Work underway on Lismore Flood Mitigation project

Thursday, 31 October

Work is underway on the $8.2 million South Lismore Flood Mitigation Project, with Lismore City Mayor Isaac Smith today inspecting the progress.

“This project, which will help reduce the devasting effects of flooding in Lismore, has been discussed for decades and it is great to be here today to see that work has finally began,” he said.

“As we saw in the 2017 flood, the levee alone will not keep floodwaters out of our
CBD if we get too much rain.

“This new flood mitigation work will go a long way to protecting our city from future floods.”

Flood modelling (Worley Parsons, 2016) suggests the project should reduce peak water levels in the CBD, North Lismore and South Lismore by as much as 100mm in a 1-in-100-year flood event.

The project, funded by the NSW Government, will divert floodwater overflow from Leycester Creek around the Lismore Regional Airport. This includes the excavation of 410,000m³ of material from a 58-hectare parcel of Council land.

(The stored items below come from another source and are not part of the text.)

trigonal Y3InZn2 (P-3m1) / ML-r2SCAN / bulk over shear modulus: 1.79
monoclinic CaW2O7 (Pc) / ML-r2SCAN / bulk over shear modulus: 1.91
NaZn2 (P6/mmm) / ML-r2SCAN / bulk over shear modulus: 1.92
monoclinic Co2AlSeS2 (P2/c) / ML-r2SCAN / bulk over shear modulus: 1.72
CaPt4Fe6 (P-6m2) / ML-r2SCAN / bulk over shear modulus: 3.32
monoclinic ordered Ba0.75Ca0.25Se0.4S0.6 (Cm) / ML-r2SCAN+rVV10 / bulk over shear modulus: 1.77
CuMg5Te6 (C2/m) / ML-r2SCAN / bulk over shear modulus: 2.05
orthorhombic YbAu2Pt2 (P222) / ML-r2SCAN / bulk over shear modulus: 3.76
Au2CuMg (P4/mmm) / ML-r2SCAN / bulk over shear modulus: 4.12
monoclinic GaCrF4 (C2/c) / ML-r2SCAN+U / bulk over shear modulus: 1.44
Sr5Gd2HfSi4O18 (C2/c) / ML-r2SCAN / bulk over shear modulus: 1.96
tetragonal Ca2ThS6 (P42/nmc) / ML-r2SCAN+rVV10 / bulk over shear modulus: 2.39
Ag6ZnIn (P4/mmm) / ML-r2SCAN / bulk over shear modulus: 4.34
tetragonal LaAg2 (I41/amd) / ML-r2SCAN / bulk over shear modulus: 3.79
rhombohedral Ba4AuTa2 (R-3m) / ML-r2SCAN+rVV10 / bulk over shear modulus: 2.46
monoclinic Mo6Ir11C5 (C2/m) / ML-r2SCAN / bulk over shear modulus: 1.86
orthorhombic Zn3Ag3Au2 (Pmmm) / ML-r2SCAN / bulk over shear modulus: 4.57
monoclinic Ca4Hf12Sb2RuRh4 (P21/c) / ML-r2SCAN+rVV10 / bulk over shear modulus: 2.27
rhombohedral SrIr2O6 (R3) / ML-r2SCAN / bulk over shear modulus: 2.13
In2BiSeO2 (P21212) / ML-r2SCAN / bulk over shear modulus: 2.45
triclinic K2ZnTa4O12 (P-1) / ML-r2SCAN / bulk over shear modulus: 1.89
orthorhombic Ca3LaIn2 (Pmc21) / ML-r2SCAN / bulk over shear modulus: 1.91
trigonal Zr4Ni2Sn3Ru3 (P-3m1) / ML-r2SCAN / bulk over shear modulus: 2.28
orthorhombic V5MoRh2 (Amm2) / ML-r2SCAN / bulk over shear modulus: 2.27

The excavated material will be used to fill nearby industrial land within Lismore’s floodplain and facilitate the expansion of the South Lismore Industrial Estate.

Director of Infrastructure Services Peter Jeuken said work is expected to take 12 months to complete.

“This project was endorsed by the Lismore Floodplain Management Committee and is part of a range of measures detailed in the Lismore Flood Mitigation Plan to help safeguard the community and increase disaster resilience,” he said.

SEE Civil had been appointed to carry out the work, and while Council is overseeing the project, NSW Public Works Advisory will project manage the construction on Council’s behalf.

Council has developed a web page on Your Say Lismore with information and a Q&A section where residents can ask questions. Affected landowners can also call Council direct with any queries.

During preliminary works Council relocated two major sewer mains, which were ‘bedded’ (backfilled with material to protect the pipe) using 1500 tonnes of crushed glass from the Lismore Recycling & Recovery Centre.

“This is a great example of reusing a waste material plus there is a significant cost saving to the project from using this bedding material opposed to traditional crushed rock,” Mr Jeuken said.

“Council and SEE Civil are consulting with affected landowners this week to ensure they are fully informed and aware of the scope of the works.”